PASSAGE PROVIDED =
UNITED STATES DISTRICT COURT NORTHERN DISTRICT OF NEW YORK


February 11, 2010

REGINALD T. HANNAH, PLAINTIFF,
v.
P. VANGUILDER, DEPUTY SUPERINTENDENT OF SECURITY; RICHARD ARMSTRONG, WATCH COMMANDER LIEUTENANT; MICHAEL CUMMINGS, ESCORT GUARD; AND DAVID STEMP, RECREATION SUPERVISOR, DEFENDANTS,

The opinion of the court was delivered by: David R. Homer U.S. Magistrate Judge

REPORT-RECOMMENDATION AND ORDER*fn1

Plaintiff pro se Reginald Hannah ("Hannah"), an inmate in the custody of the New York State Department of Correctional Services ("DOCS"), brings this action pursuant to 42 U.S.C. § 1983 alleging that defendants, four DOCS employees, violated his constitutional rights under the Eighth Amendment. Compl. (Dkt. No. 1). Presently pending is defendants' motion for summary judgment pursuant to Fed. R. Civ. P. 56. Dkt. No. 34. Hannah opposes the motion. Dkt. No. 38. For the following reasons, it is recommended that defendants' motion be granted.

EXERCISE AIM =
Use the court opinion on Hannah's action to answer these questions.
1. What position does the text give for David Stemp?
2. Under which constitutional amendment does Hannah claim his rights were violated?
3. What is recommended with regard to the defendants' motion?

RAW DATA =
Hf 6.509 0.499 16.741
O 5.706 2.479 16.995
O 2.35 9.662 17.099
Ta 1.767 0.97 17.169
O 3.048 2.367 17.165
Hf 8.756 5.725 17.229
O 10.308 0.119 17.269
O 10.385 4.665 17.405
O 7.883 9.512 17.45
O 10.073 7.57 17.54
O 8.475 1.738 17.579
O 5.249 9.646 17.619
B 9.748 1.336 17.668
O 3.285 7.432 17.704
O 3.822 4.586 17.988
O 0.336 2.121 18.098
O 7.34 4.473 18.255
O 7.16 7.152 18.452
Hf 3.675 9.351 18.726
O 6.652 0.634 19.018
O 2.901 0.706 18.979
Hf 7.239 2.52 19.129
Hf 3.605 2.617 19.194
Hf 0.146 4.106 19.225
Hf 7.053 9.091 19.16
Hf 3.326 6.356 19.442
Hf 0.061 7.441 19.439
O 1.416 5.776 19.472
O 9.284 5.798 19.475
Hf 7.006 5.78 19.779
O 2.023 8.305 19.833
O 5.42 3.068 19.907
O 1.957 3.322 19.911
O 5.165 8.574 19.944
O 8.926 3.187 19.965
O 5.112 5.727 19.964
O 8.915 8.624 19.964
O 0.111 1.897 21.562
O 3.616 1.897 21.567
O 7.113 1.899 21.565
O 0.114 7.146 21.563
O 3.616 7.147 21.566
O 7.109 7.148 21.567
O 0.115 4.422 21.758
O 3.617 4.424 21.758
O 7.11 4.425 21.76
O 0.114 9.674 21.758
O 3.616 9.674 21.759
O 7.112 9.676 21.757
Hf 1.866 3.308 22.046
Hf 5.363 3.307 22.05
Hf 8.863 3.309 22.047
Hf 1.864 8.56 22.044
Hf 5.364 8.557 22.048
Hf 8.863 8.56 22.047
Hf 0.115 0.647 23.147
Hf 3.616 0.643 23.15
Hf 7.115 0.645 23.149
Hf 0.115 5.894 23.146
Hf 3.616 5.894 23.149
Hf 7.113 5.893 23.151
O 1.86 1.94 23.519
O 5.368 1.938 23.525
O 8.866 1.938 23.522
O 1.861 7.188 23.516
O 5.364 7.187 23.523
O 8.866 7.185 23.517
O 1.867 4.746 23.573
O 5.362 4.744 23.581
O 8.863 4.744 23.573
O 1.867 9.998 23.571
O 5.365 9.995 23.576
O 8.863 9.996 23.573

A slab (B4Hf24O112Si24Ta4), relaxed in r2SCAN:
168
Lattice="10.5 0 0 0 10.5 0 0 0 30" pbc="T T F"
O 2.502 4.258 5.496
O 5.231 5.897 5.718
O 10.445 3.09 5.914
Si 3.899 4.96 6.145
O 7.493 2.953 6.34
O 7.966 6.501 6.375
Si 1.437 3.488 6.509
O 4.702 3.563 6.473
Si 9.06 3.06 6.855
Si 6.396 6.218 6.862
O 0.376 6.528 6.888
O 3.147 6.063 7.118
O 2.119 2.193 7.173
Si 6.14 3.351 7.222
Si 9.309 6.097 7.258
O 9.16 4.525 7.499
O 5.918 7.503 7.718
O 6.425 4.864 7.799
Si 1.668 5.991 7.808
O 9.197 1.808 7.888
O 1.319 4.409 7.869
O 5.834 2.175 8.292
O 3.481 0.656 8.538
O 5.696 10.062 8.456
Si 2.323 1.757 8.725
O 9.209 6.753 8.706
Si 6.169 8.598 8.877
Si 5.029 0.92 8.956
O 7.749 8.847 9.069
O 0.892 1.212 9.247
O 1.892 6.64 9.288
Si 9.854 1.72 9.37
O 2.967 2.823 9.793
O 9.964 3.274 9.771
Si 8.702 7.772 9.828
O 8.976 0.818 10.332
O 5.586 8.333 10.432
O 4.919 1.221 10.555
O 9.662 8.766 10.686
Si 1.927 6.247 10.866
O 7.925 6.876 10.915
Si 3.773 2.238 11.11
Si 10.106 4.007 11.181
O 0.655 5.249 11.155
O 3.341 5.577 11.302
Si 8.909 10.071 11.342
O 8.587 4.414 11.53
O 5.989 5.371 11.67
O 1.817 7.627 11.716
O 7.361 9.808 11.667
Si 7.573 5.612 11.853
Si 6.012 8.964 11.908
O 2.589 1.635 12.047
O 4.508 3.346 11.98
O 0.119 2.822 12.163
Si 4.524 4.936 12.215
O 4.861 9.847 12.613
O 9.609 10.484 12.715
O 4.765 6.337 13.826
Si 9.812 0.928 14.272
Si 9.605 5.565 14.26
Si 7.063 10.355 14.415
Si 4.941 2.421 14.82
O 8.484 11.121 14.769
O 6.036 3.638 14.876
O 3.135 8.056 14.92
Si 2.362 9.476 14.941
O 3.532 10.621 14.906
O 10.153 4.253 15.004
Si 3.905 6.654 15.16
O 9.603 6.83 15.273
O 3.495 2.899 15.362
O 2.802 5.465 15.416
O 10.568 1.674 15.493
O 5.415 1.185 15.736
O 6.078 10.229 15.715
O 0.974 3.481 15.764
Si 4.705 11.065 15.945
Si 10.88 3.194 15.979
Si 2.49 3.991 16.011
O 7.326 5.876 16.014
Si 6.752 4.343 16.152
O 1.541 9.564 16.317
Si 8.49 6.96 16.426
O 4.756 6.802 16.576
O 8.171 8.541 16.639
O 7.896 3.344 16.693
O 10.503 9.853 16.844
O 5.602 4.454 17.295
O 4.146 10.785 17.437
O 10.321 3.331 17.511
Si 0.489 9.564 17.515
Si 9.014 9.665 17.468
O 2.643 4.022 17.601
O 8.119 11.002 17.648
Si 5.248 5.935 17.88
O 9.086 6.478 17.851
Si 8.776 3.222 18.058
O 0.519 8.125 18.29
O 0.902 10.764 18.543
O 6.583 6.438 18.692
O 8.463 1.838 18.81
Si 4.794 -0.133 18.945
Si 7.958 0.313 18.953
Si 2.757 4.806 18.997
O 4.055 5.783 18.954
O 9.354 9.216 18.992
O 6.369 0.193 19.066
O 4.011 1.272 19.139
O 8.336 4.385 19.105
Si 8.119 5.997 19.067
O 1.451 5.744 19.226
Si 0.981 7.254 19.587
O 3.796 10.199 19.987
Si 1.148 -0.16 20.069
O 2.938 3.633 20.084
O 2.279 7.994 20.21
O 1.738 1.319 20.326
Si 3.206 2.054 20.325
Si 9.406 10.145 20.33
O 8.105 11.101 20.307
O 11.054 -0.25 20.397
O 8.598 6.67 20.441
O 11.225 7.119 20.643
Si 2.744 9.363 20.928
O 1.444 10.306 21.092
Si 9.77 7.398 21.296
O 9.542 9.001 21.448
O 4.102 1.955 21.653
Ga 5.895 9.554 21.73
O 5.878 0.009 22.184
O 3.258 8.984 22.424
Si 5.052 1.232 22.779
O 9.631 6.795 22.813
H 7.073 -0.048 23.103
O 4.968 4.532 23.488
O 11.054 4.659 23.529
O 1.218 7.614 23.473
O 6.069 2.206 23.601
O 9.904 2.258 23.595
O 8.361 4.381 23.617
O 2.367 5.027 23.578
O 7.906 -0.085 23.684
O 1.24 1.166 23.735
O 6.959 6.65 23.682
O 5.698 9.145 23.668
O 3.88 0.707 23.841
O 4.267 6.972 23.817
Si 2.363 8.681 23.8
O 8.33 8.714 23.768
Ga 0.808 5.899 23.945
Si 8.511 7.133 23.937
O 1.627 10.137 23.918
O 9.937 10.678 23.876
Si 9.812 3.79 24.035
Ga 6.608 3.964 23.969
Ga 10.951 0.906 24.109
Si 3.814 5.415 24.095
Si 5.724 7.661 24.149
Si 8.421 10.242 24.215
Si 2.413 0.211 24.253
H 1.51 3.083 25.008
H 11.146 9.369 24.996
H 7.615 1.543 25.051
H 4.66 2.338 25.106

ANSWER TO THE PROBLEM =
1. Recreation Supervisor.
2. The Eighth Amendment.
3. That it be granted.